Our statutes provide that a lode claim may not exceed an area of 20,662 acres, this being the area of a parallelogram 1,500 feet long by 600 feet wide. The intention is to permit a discoverer to lay off a "lode line" along the outcrop of his vein for a distance of 1,500 feet and, at each end, to measure off, at right angles, a distance of 300 feet each way, merely as assurance that he covers the entire thickness of his lode. Since the surface contours of rugged country will crook the outcrop of a dipping plane (such as we may imagine a vein to be) the laws were constructed to permit a claim being laid off with angles or bends in the boundaries so that the outcrop might be kept closely along the middle of the claim.

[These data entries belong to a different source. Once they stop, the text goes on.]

These calculated values have been blurred a little, so none is exact.

This section concerns a fluorine–scandium defect pair (F_{N}–Sc_{Ga}) in wurtzite GaN, whose lowest obtained energy ΔE_min at 4.54 Å defect spacing and charge +2, measured from the closest-pair configuration in approximate r2SCAN is 0.33 eV.
The lowest obtained energy ΔE_min at 4.37 Å defect spacing and charge +2, measured from the closest-pair configuration obtained with approximate r2SCAN for Hf on Al's site next to O on N's site in wurtzite AlN (P63mc) is about -0.25 eV.
Q: What is the approximate r2SCAN lowest obtained energy ΔE_min at 4.47 Å defect spacing and charge +2, measured from the closest-pair configuration for an aluminum–chlorine defect pair (Al_{Zn}–Cl_{S}) in zincblende ZnS (remark: Al_Zn–Cl_S(+2) is lower with its parts further apart)? A: -0.29 eV.
Density functional theory with approximate r2SCAN puts the lowest obtained energy ΔE_min at 4.54 Å defect spacing and charge 0, measured from the closest-pair configuration for Mg on Ga's site next to S on N's site in wurtzite GaN (P63mc) at 0.3 eV.
Note that the approximate r2SCAN lowest obtained energy ΔE_min at 5.67 Å defect spacing and charge -1, measured from the closest-pair configuration for an indium–vacancy defect pair (In_{Zn}–v_{Zn}) in zincblende ZnSe (F-43m) is 0.51 eV.
The entry for C on O's site next to Ti on Zr's site in monoclinic ZrO2 (P21/c) records the approximate r2SCAN lowest obtained energy ΔE_min at 4.94 Å defect spacing and charge -2, measured from the closest-pair configuration as about 0.43 eV.
In approximate r2SCAN, the lowest obtained energy ΔE_min at 3.23 Å defect spacing and charge +1, measured from the closest-pair configuration associated with F on O's site next to Mg on Zn's site in wurtzite ZnO (P63mc) is 0.09 eV.
Within the approximate r2SCAN approximation, the lowest obtained energy ΔE_min at 4.54 Å defect spacing and charge -1, measured from the closest-pair configuration for Sc on Hf's site next to Ti on Hf's site in monoclinic HfO2 (P21/c) takes the value 0.20 eV.
We consider La on Zr's site next to La on Zr's site in monoclinic ZrO2 (P21/c), for which the approximate r2SCAN lowest obtained energy ΔE_min at 4.56 Å defect spacing and charge -2, measured from the closest-pair configuration is about 0.3 eV.
We consider N on O's site next to Ta on Zr's site in monoclinic ZrO2 (P21/c), for which the approximate r2SCAN lowest obtained energy ΔE_min at 4.47 Å defect spacing and charge 0, measured from the closest-pair configuration is about 0.12 eV.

The above dimensions and area are the maximum permissible under the Federal laws. The Government does not say that claims may not be less in extent, anywhere, nor does it prevent states, counties or even mining districts from making further limitations. In most of the western mining states and territories that have applied the mining law, the full maximum is allowed; but in Colorado no claim is legal if it exceeds a width of 300 feet, while in four counties of the same state claims have been restricted in width to 150 feet. By legislative enactment, since September 1, 1911, claims in all counties of Colorado are permitted to be taken up 300 feet in width. The citizens or miners of any new district, in any state or territory, may elect to limit claims to any size less than the maximum granted by the statutes and such a decision will be recognized by courts as binding upon all comers. This is an example of the rights of custom in establishing common law. In all shapes and widths of lode claims, there is now the rigid restriction that the two end-lines must be laid off exactly parallel.

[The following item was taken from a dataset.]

Approximate values: calculated results with some random noise added.

The (+1/0) donor level above the valence band that approximate PBE0 assigns to gallium substituting for indium (Ga_In) in bixbyite In₂O₃ (Ia-3) is 0.48 eV.
Going by approximate HSE06 + spin-orbit coupling, the segregation energy E_seg from the bulk for B_Si at film site 8 (coordinated by 6 Ti and 2 Si) of the a-Ti₀.₅₀(Si,Ge)0.50/Si₀.₅Ge₀.₅ contact (sample 4) should be about -0.3 eV.
For the carbon impurity neighbouring 3 Si in a cavity of the amorphous Co₀.₅₀Si₀.₅₀ overlayer at its contact with the silicon substrate (site 1 of sample 1), the approximate HSE06 + spin-orbit coupling electron Schottky barrier shift Δφ_Bn is -0.08 eV.
With exchange and correlation described by approximate HSE06 hybrid DFT, the binding energy of the complex (positive if bound) for neutral pair from neutral constituents for S on O's site next to W on Hf's site in monoclinic HfO2 (P21/c) (remark: a level of S_O–W_Hf may be missing) is 0.91 eV.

A Gilpin County, Colorado, Scene,
Showing the Prize, Gunnell, Concrete, Gold Collar, and Eureka Mines.
The laws of our country contemplate the right of any locator of a vein to follow such vein down upon its dip, even if it extends beyond vertical planes passed through the side boundaries. The vertical planes through the end-lines, however, may not lawfully be penetrated in the extraction of ore bodies. The application of this doctrine of "extra-lateral rights" has led to innumerable controversies that have crippled many worthy mining enterprises. The inevitable habit of different veins to intersect, branch, unite, and in many other ways to cause complications, has served no purpose but to delay operations, cause legal warfare and embitter neighbors. So unjust have been courts' decisions in interpreting the lax laws that various mining districts have taken unto themselves the prerogative of deciding for themselves what is justice to all concerned; and we therefore find that many "camps" have unwritten laws under which claimants are restrained in their underground operations, to the ground contained between vertical planes through all boundaries, whether end or side. This is obviously the only fair plan, and it is hoped that, whenever the legislators at Washington get time to give to the matter the attention it deserves, our nation will be favored with a revision of this and a number of other objectionable mining laws which have retarded the industry. Ours is the only country having laws permitting extra-lateral rights and, upon this score, we are criticized by all foreigners.